Biography of John Bunyan (1628-1688):
John Bunyan (1628-1688) was born at Elstow, England, about a mile from Bedford, and became one of the most influential authors of the seventeenth century. Few writers in history have left such a wealth of Christ-centered writings.
Bunyan’s moving conversion is recorded in his Grace Abounding to the Chief of Sinners. His first lasting conviction of sin was produced by a sermon denouncing the violation of the Lord’s Day by labor, sports, or otherwise–because his greatest enjoyment came from sports on the Lord’s Day. Some time later while passing through the streets of Bedford, Bunyan heard “three or four poor women” sitting at a door, “talking about the new birth, the work of God in their hearts, and the way by which they were convinced of their miserable state
by nature. They told how God had visited their souls with His love in Christ Jesus, and with what words and promises they had been refreshed, comforted, and supported against the temptations of the devil.” From these pious women Bunyan learned to despise sin and to hunger for the Savior. Later, while passing into the fields, he recounts, “This sentence fell upon my soul, ‘Thy righteousness is in heaven’…for my righteousness was Jesus Christ Himself, the same yesterday, today, and forever.” Then “his chains fell off,” and he went home rejoicing.

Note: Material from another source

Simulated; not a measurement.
{"property": "segregation of a dopant, solute or vacancy to a planar fault", "host": "TaSi2", "host_structure": "C40", "fault": "stacking fault on (0 0 0 1), with a shift of 1/6[2 -1 -1 0]", "guest": "Ru on a site of Ta", "series": ["Guests on sites of Ta at the stacking fault on (0 0 0 1), with a shift of 1/6[2 -1 -1 0] in C40 TaSi2"], "definition": "A segregation energy is that of the cell with the guest at a site, less that with it at the reference, 12.1 Å from the fault's middle. A negative one means that the fault binds the guest.", "method": "r²SCAN, with plane waves and PAW, in a fixed periodic cell of 144 sites, in which the faults lie 26 Å apart and the guest 9.6 Å from its images. The learned potential PET-MAD, which knows no charge, relaxed 15 starts, with the guest or its neighbours pushed off each site. r²SCAN relaxed every atom, from each ideal site, keeping each start's symmetry. The plane waves faded out smoothly about a cutoff of 450 eV, with Gaussian smearing of 0.2 eV, and energies are taken to zero width. It was relaxed on 3×3×1 k-points, and its energy is on 8×8×2. The DFT code's search for lower electronic states ran on each final structure, on the coarser mesh, and included magnetic ones. PBEsol and RPBE repeated the main sites as single points on r²SCAN's structures, at 360 and 360 eV. The structures were scaled by 0.998 for PBEsol and 1.011 for RPBE, which brings the pure host to that functional's own volume. There is no spin–orbit coupling, and no vibration or temperature. Neighbours are listed out to 3.11 Å, or to 1.22 times the nearest one's distance if that is more.", "known_errors": "These segregation energies haven't been checked against measurements. Wider or longer cells, or denser k-meshes, moved the energies of ten substitutional solutes in nonmagnetic elemental metals by 0.005 eV (5%) on average, and at most by 0.02. Larger cells weren't tried in compounds. A search with three times the starts and no symmetry changed one of 13 cases drawn at random, none of them an interstitial, by over 0.01 eV. That was Ni in TiN, by 0.06, which can leave its site in several directions. A metal's expansion is an estimate, corrected by the finer mesh's stress and a guessed stiffness, and can differ by 0.05 Å from its relaxed structure's.", "segregation_energy_on_the_site_nearest_the_fault's_middle_eV": {"r2SCAN": 0.251, "PBEsol": 0.226, "RPBE": 0.238}, "agreement": "The methods agree on the sign. They span 0.025, or 10% of their mean size.", "lowest_site_near_the_fault": {"height_ang": -1.16, "segregation_energy_eV": {"r2SCAN": -0.222, "PBEsol": -0.218, "RPBE": -0.202}}, "sites": [{"height_ang": 1.11, "segregation_energy_eV": {"r2SCAN": 0.251, "PBEsol": 0.226, "RPBE": 0.238}, "r2SCAN": {"without_the_guest": {"neighbours_ang": "4 Si at 2.636, 4 Si at 2.745, 2 Si at 2.783", "bader_charge_e": 0.92}, "neighbours_ang": "2 Si at 2.594, 2 Si at 2.605, 1 Si at 2.754, 1 Si at 2.759, 1 Si at 2.779, 1 Si at 2.791, 2 Si at 2.802", "move_off_the_site_ang": 0.02, "bader_charge_e": -0.56, "segregation_on_the_coarser_mesh_eV": 0.25}}, {"height_ang": -1.16, "segregation_energy_eV": {"r2SCAN": -0.222, "PBEsol": -0.218, "RPBE": -0.202}, "r2SCAN": {"without_the_guest": {"neighbours_ang": "2 Si at 2.582, 2 Si at 2.677, 2 Si at 2.698, 2 Si at 2.718, 2 Si at 2.861", "bader_charge_e": 0.93}, "neighbours_ang": "2 Si at 2.510, 2 Si at 2.657, 2 Si at 2.700, 2 Si at 2.708, 1 Si at 2.880, 1 Si at 2.886", "move_off_the_site_ang": 0.03, "bader_charge_e": -0.6, "segregation_on_the_coarser_mesh_eV": -0.275}}, {"height_ang": -3.3, "segregation_energy_eV": {"r2SCAN": -0.015}, "r2SCAN": {"without_the_guest": {"neighbours_ang": "2 Si at 2.615, 2 Si at 2.623, 4 Si at 2.713, 2 Si at 2.849", "bader_charge_e": 0.95}, "neighbours_ang": "2 Si at 2.548, 2 Si at 2.593, 3 Si at 2.699, 1 Si at 2.703, 1 Si at 2.862, 1 Si at 2.870", "move_off_the_site_ang": 0.03, "bader_charge_e": -0.59, "segregation_on_the_coarser_mesh_eV": -0.071}}, {"height_ang": -12.06, "segregation_energy_eV": {"r2SCAN": -0.013}, "r2SCAN": {"without_the_guest": {"neighbours_ang": "4 Si at 2.604, 4 Si at 2.724, 2 Si at 2.825", "bader_charge_e": 0.94}, "neighbours_ang": "4 Si at 2.566, 4 Si at 2.712, 1 Si at 2.846, 1 Si at 2.855", "move_off_the_site_ang": 0.0, "bader_charge_e": -0.59, "segregation_on_the_coarser_mesh_eV": -0.043}}, {"height_ang": 12.11, "role": "the reference", "stands_at_eV": 0.0, "r2SCAN": {"without_the_guest": {"neighbours_ang": "4 Si at 2.604, 4 Si at 2.724, 2 Si at 2.825", "bader_charge_e": 0.94}, "neighbours_ang": "4 Si at 2.567, 4 Si at 2.711, 2 Si at 2.849", "move_off_the_site_ang": 0.0, "bader_charge_e": -0.58}}], "change_in_the_fault's_energy_for_each_percent_of_those_sites_mJ_per_m2": {"about": "It's an estimate for dilute guests spread at random, with no segregation. One part sums the energies on the 3 atomic planes of Ta nearest the fault, and is uncertain by about 0.3, from the reference alone. The other is from the fault's own stress, as each per cent changes the lattice by −0.039%, taken as alike along all axes.", "r2SCAN": -2.0, "its_parts": {"from_the_sites": 0.1, "from_the_lattice": -2.1}}, "relaxation_volume_at_the_reference_from_the_cell's_pressure_r2SCAN_ang3": -5.1, "clean_fault_r2SCAN": {"energy_mJ_per_m2": 368, "expansion_along_the_normal_ang": 0.12, "volume_for_each_site_ang3": 14.46}, "perfect_crystal_r2SCAN": {"space_group": "P6_222 (180)", "unstrained_cell_to_which_the_indices_refer": {"a_ang": 4.776, "b_ang": 4.776, "c_ang": 6.558, "alpha": 90.0, "beta": 90.0, "gamma": 120.0}, "bulk_modulus_at_fixed_shape_and_sites_GPa": 196}, "structures_r2SCAN": {"about": "The atoms are those nearest the guest, in Å from it, with z along the fault's normal.", "cell_ang": [[9.552, 0.0, 0.0], [-4.776, 8.273, 0.0], [-1.194, 2.068, 26.35]], "at_a_height_of_1.11_ang": ["Ru 0.000 0.000 0.000", "Si 1.144 -0.751 2.201", "Si -1.150 0.751 2.202", "Si 1.139 -0.772 -2.210", "Si -1.152 0.763 -2.211", "Si 2.384 -1.379 0.000", "Si -2.392 1.374 -0.001", "Si 2.410 1.384 0.002", "Si -2.420 -1.390 0.004", "Si -0.001 2.800 0.001", "Si -0.009 -2.804 -0.001", "Ta 1.186 2.074 2.251", "Ta -1.192 -2.074 2.251", "Ta 1.183 2.071 -2.272", "Ta -1.197 -2.081 -2.272", "Si -1.211 3.317 -2.226", "Si 1.198 -3.325 -2.227", "Si 1.215 -3.361 2.217", "Si -1.221 3.362 2.217", "Si 3.579 0.785 -2.234", "Si 3.596 0.758 2.222", "Si -3.603 -0.757 2.224", "Si -3.591 -0.792 -2.234", "Si -0.006 1.277 -4.436", "Si -0.008 -1.282 -4.436", "Si -0.070 1.412 4.415", "Si 0.063 -1.411 4.415", "Ta 3.571 -2.050 2.256", "Ta 3.564 -2.049 -2.276", "Ta -3.577 2.051 2.256"], "at_the_reference": ["Ru 0.000 0.000 0.000", "Si -1.151 -0.735 -2.172", "Si 1.155 0.734 -2.172", "Si 0.059 1.365 2.175", "Si -0.058 -1.365 2.175", "Si -2.321 -1.396 0.015", "Si 0.050 2.711 -0.012", "Si -0.047 -2.711 -0.011", "Si 2.325 1.396 0.015", "Si -2.466 1.423 0.002", "Si 2.469 -1.425 0.002", "Ta -1.197 2.089 -2.185", "Ta 1.201 -2.091 -2.184", "Ta -2.408 -0.007 2.190", "Ta 2.409 0.006 2.190", "Si 1.194 3.376 -2.186", "Si -1.190 -3.377 -2.186", "Si 2.329 2.720 2.189", "Si -2.328 -2.722 2.189", "Si -3.572 0.756 -2.181", "Si -2.440 2.716 2.184", "Si 3.576 -0.756 -2.181", "Si 2.443 -2.718 2.184", "Si -1.196 -0.757 4.375", "Si 1.197 0.755 4.375", "Si 0.056 1.416 -4.375", "Si -0.051 -1.418 -4.376", "Ta -3.557 -2.048 -2.167", "Ta 3.561 2.047 -2.166", "Ta -0.006 4.106 2.172"]}, "run_times": ["r²SCAN relaxation of the perfect crystal, in the DFT code (9 atoms): 55 s on 8 vCPUs (AMD EPYC).", "a search of a boundary's structures on the learned potential PET-MAD (36 atoms): 29 s on 16 vCPUs (AMD EPYC).", "r²SCAN relaxation of a fault, with single points of it and of the perfect crystal, in the DFT code (36 atoms): 494 s on 16 vCPUs (AMD EPYC).", "a search of a guest's sites and forms on the learned potential PET-MAD (144 atoms): 52 s on 16 vCPUs (Intel Xeon).", "r²SCAN runs of the wide cell without a guest, in the DFT code, 2 runs (144 atoms): 658 to 1,024 s each on 16 vCPUs (AMD EPYC 9755, Intel Xeon).", "a step, with no result as it ran out of memory, 5 runs: 932 to 1,315 s each on 16 vCPUs (AMD EPYC, Intel Xeon, Intel Xeon 6975P-C).", "r²SCAN relaxation and single point of a guest at one site, in the DFT code, 5 runs (144 atoms): 599 to 905 s each on 32 vCPUs (AMD EPYC, Intel Xeon).", "PBEsol search for the perfect crystal's volume, in the DFT code (9 atoms): 19 s on 8 vCPUs (AMD EPYC).", "PBEsol single points on r²SCAN's structures, in the DFT code, 3 runs (144 atoms): 734 to 1,840 s each on 16 vCPUs (Intel Xeon, Intel Xeon 6975P-C).", "RPBE search for the perfect crystal's volume, in the DFT code (9 atoms): 19 s on 8 vCPUs (AMD EPYC).", "RPBE single points on r²SCAN's structures, in the DFT code, 3 runs (144 atoms): 496 to 694 s each on 16 vCPUs (AMD EPYC)."]}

In 1655, Bunyan was baptized by immersion by Pastor John Gifford of Bedford and called to preach the Gospel of Jesus Christ. Bunyan was arrested November 12, 1660, for preaching without the approval of the Anglican Church. He was charged with “teaching men to worship God contrary to the law” and was in jail more than twelve years.
His most well-known work, The Pilgrim’s Progress, was written while in the Bedford jail. During Bunyan’s lifetime there were 100,000 copies circulated in the British isles, besides several editions in North America. It has been continuously in print since its first printing. Bunyan’s remarkable imagery was firmly rooted in the Reformation doctrines of man’s fallen nature, grace, imputation, justification, and the atonement–all of which Bunyan had derived directly from Scripture.

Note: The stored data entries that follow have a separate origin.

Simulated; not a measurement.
{"formula": "LiLaHf2N4", "space_group": "Cmcm", "property": "band gap", "method": {"name": "HSE06, without phonons or spin–orbit coupling, but for the values that name the coupling", "program": "dft", "known_error": "In our tests on 27 semiconductors to which it gave under 1 eV, HSE06 missed the measured gap by 0.2 eV on average."}, "notes": ["HSE06's band edges were sought on its k-mesh, at points where the ground state's bands lie at or near their edges, and where its own levels pointed to a narrower gap. So a place that symmetry doesn't fix is usually taken from those bands, and is only rough.", "The change that spin–orbit coupling makes to the gap is from HSE06 made self-consistent with it.", "Coordinates of k are in the reciprocal axes of the conventional cell."], "values": {"band_gap_eV": 0.9, "gap_type": "indirect", "valence_top_at": "Γ", "conduction_bottom_at": "zone-boundary point k = (0, 1, 0)", "least_direct_gap_eV": 1.23, "least_direct_gap_at": "near k = (0, 0.83, 0)", "band_gap_with_spin_orbit_eV": 0.87, "least_direct_gap_with_spin_orbit_eV": 1.23}, "structure": {"cell": {"a": 3.291, "b": 10.812, "c": 11.068}, "sites": [["Li", "4c", 0, 0.1635, 0.25], ["La", "4c", 0, 0.8961, 0.25], ["Hf", "8f", 0, 0.3653, 0.5572], ["N", "4a", 0, 0, 0], ["N", "4c", 0, 0.5665, 0.25], ["N", "8f", 0, 0.261, 0.1078]], "relaxed_in": "r²SCAN", "starting_structure": "a calculated one from the Alexandria database"}, "ground_state": {"method": "r²SCAN", "program": "dft", "energy_above_hull_meV_per_atom": 0, "band_gap_eV": 0.4, "band_gap_with_spin_orbit_eV": 0.39, "magnetic_order": "none"}, "run_times": {"this_property": ["HSE06 single point with band energies, 2 runs (16 atoms): 12 s (24 k-points, bands at 1 k-point) and 18 s (96 k-points, bands at 2 k-points) on 16 vCPUs (AMD EPYC).", "HSE06+SOC single point with band energies (16 atoms, 24 k-points, bands at 1 k-point): 66 s on 16 vCPUs (AMD EPYC).", "Together these used 26 vCPU-minutes."]}}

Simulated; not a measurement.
{"formula": "Y6MgIn", "space_group": "P4/mmm", "property": "magnetic moments under pressure", "method": {"name": "r²SCAN, from cells of slightly less and more volume with the shape and atoms relaxed, at 0 K", "program": "dft", "known_error": "In our tests of r²SCAN on three strongly magnetic metals, the net moment's fall with pressure was within 12% of the measured one in two of them, but three times too small in YFe₂, and in 29 crystals whose d ln m/d ln V was 1 or more, another meta-GGA found no magnetic order in half, and typically differed by a factor of two in the rest."}, "caution": "The crystal's structure or ground state is in some doubt; see the notes after the results.", "structure": {"cell": {"a": 4.908, "c": 9.928}, "sites": [["Y", "1a", 0, 0, 0], ["Y", "1b", 0, 0, 0.5], ["Y", "4i", 0, 0.5, 0.2548], ["Mg", "1c", 0.5, 0.5, 0], ["In", "1d", 0.5, 0.5, 0.5]], "relaxed_in": "r²SCAN", "starting_structure": "a calculated one from the Alexandria database"}, "values": {"log_moment_slope_with_log_volume": 1.1, "hydrostatic_bulk_modulus_GPa": 43.5}, "ground_state": {"method": "r²SCAN", "program": "dft", "energy_above_hull_meV_per_atom": 61, "magnetic_order": "ferromagnetic", "kind_of_order_is_decided_in_this_method": false}, "notes_on_the_results": {"notes": ["With 2% less and more volume (steps of 0.02 in ln V), and the shape and atoms relaxed, in the same magnetic order, the pressure changes by +0.90 and −0.84 GPa, which is a bulk modulus of 43.5 GPa. Each 1% of volume changes a by 0.33% and c by 0.34%.", "The integral of the spin density's size, which is 0.46 μB per atom, changes by −2.31% when squeezed and by +2.08% when stretched, so d ln m/d ln V is 1.10. The net moment changes by −0.073 and +0.064 μB per formula unit.", "The remaining notes are on the crystal's structure and ground state.", "The magnetic order is undecided, since the lowest states are too close to rank with confidence. DFT often gives a metal weak moments that the real one lacks, so this one's may not be real."]}, "run_times": {"this_property": ["r²SCAN relaxation in a fixed cell, 7 runs (8 atoms, 384 k-points, spin-polarised): from 15 s (1 step) to 39 s (3 steps) on 16 vCPUs, summing to 2.6 min."]}}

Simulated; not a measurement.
{"formula": "Lu2MgSe4", "space_group": "Fd-3m", "property": "dielectric response", "method": {"name": "r²SCAN perturbation theory for the field, and r²SCAN+rVV10 finite displacements for the vibrations, at 0 K", "program": "dft", "known_error": "In our tests against measurements, in r²SCAN, electronic permittivities of main-group and closed-shell compounds were typically 4% too high (65 crystals), and static ones under 20 were 4% off (85, mostly measured at room temperature)."}, "notes": ["The indices and the reflectance, at normal incidence, hold well below the gap and above the vibrations, and the polarisability is by Clausius and Mossotti's relation.", "Tensors have x along a and y in the plane of a and b, and a Born tensor is that of the atom at its site's listed position, with a row for each direction of the field.", "The listed frequencies are harmonic, at Γ and transverse, with each degenerate set given once. Stability away from Γ wasn't calculated.", "The remaining notes are on the crystal's structure and ground state.", "The gap in r²SCAN+rVV10 is typically 20 to 30% too narrow, by our tests."], "caution": "The crystal's structure or ground state is in some doubt; see the notes after the results.", "structure": {"origin_choice": 2, "cell": {"a": 11.406}, "sites": [["Lu", "16c", 0, 0, 0], ["Mg", "8b", 0.375, 0.375, 0.375], ["Se", "32e", 0.2447, 0.2447, 0.2447]], "relaxed_in": "r²SCAN+rVV10", "starting_structure": "a calculated one from the Materials Project"}, "values": {"static_permittivity": 11.9, "electronic_permittivity": 5.7, "ionic_permittivity": 6.23, "refractive_index": 2.39, "principal_refractive_indices": [2.387, 2.387, 2.387], "birefringence": 0.0, "reflectance_below_the_gap": 0.168, "electronic_polarisability_Å3_per_formula_unit": 27.0, "static_permittivity_tensor": [[11.9, 0, 0], [0, 11.9, 0], [0, 0, 11.9]], "electronic_permittivity_tensor": [[5.7, 0, 0], [0, 5.7, 0], [0, 0, 5.7]], "born_charges_e": [{"site": "Lu", "mean": 3.47, "tensor": [[3.47, 0.65, 0.65], [0.65, 3.47, 0.65], [0.65, 0.65, 3.47]]}, {"site": "Mg", "mean": 2.42}, {"site": "Se", "mean": -2.34, "tensor": [[-2.34, -0.08, -0.08], [-0.08, -2.34, -0.08], [-0.08, -0.08, -2.34]]}], "infrared_active_frequencies_cm-1": [73, 134, 183, 260], "permittivity_that_each_adds": [0.05, 4.74, 0.18, 1.26], "other_optical_frequencies_cm-1": [45, 71, 126, 129, 132, 142, 142, 160, 164, 208, 211, 269], "highest_polar_longitudinal_frequency_cm-1": 295}, "ground_state": {"method": "r²SCAN+rVV10", "program": "dft", "energy_above_hull_meV_per_atom": 0, "magnetic_order": "none"}, "notes_on_the_results": {"notes": ["Of the 6.23 that the ions add to the mean permittivity, 4.74 comes from the vibration at 134 cm⁻¹ (kinetic energy 57% Se and 43% Lu) and 1.26 from that at 260 cm⁻¹ (81% Mg and 19% Se). The polar vibrations' mean frequency, weighted by what each adds and taken over inverse squares, is 147 cm⁻¹.", "The lowest optical vibration's kinetic energy is 70% Lu and 30% Se, and the highest one's 78% Mg and 22% Se.", "The structure's symmetry forbids piezoelectricity.", "The remaining notes are on the crystal's structure and ground state.", "Learned potentials relaxed some other structures of this formula and put them higher, and DFT didn't calculate them, so one may still be lower."]}, "run_times": {"this_property": ["r²SCAN+rVV10 finite-difference Γ-point phonons with their ground state (14 atoms, 4×4×4 k-mesh): 32 s on 16 vCPUs (AMD EPYC).", "r²SCAN DFPT permittivity and Born charges with their ground state (14 atoms, 4×4×4 k-mesh, further k-points of its own for the field's response): 46 s on 4 vCPUs (Intel Xeon 6975P-C).", "Together these used 12 vCPU-minutes."]}}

The Collected Works of John Bunyan was carefully edited by George Offor, first published in 1853 and revised in 1862. These files are from the 1862 edition. “Mr. Offor gave himself as enthusiastically to the work of editing his favorite author” as any before him, and “with more complete success…He must always receive grateful mention among the lovers of Bunyan for the immense pains he bestowed upon his work.” — John Brown, 1885.
- A Few Sighs from Hell, or the Groans of a Damned Soul, 1658
- A Discourse Upon the Pharisee and the Publican, 1685
- A Holy Life
- Christ a Complete Saviour (The Intercession of Christ And Who Are Privileged in It), 1692
- Come and Welcome to Jesus Christ, 1678
- Grace Abounding to the Chief of Sinners, 1666
- Light for Them that Sit in Darkness
- Praying with the Spirit and with Understanding too, 1663
- Of Antichrist and His Ruin, 1692
- Reprobation Asserted, 1674
- Saved by Grace, 1675
- Seasonal Counsel or Suffering Saints in the Furnace – Advice to Persecuted Christians in Their Trials & Tribulations, 1684
- Solomon’s Temple Spiritualized
- Some Gospel Truths Opened, 1656
- The Acceptable Sacrifice
- The Desire of the Righteous Granted
- The Doctrine of the Law and Grace Unfolded, 1659
- The Doom and Downfall of the Fruitless Professor (Or The Barren Fig Tree), 1682
- The End of the World, The Resurrection of the Dead and Eternal Judgment, 1665
- The Fear of God – What it is, and what is it is not, 1679
- The Greatness of the Soul and Unspeakableness of its Loss Thereof, 1683
- The Heavenly Footman, 1698
- The Holy City or the New Jerusalem, 1665
- The Holy War – The Losing and Taking Again of the Town of Man-soul (The Holy War Made by Shaddai upon Diabolus, for the Regaining of the World), 1682
- The Life and Death of Mr Badman, 1680
- The Pilgrim’s Progress, 1678
- The Strait Gate, Great Difficulty of Going to Heaven, 1676
- The Saint’s Knowledge of Christ’s Love, or The Unsearchable Riches of Christ, 1692
- The Water of Life or The Richness and Glory of the Gospel, 1688
- The Work of Jesus Christ as an Advocate, 1688
“When at the first I took my pen in hand
Thus for to write, I did not understand
That I at all should make a little book
In such a mode; nay, I had undertook
To make another; which, when almost done,
Before I was aware, I this begun.”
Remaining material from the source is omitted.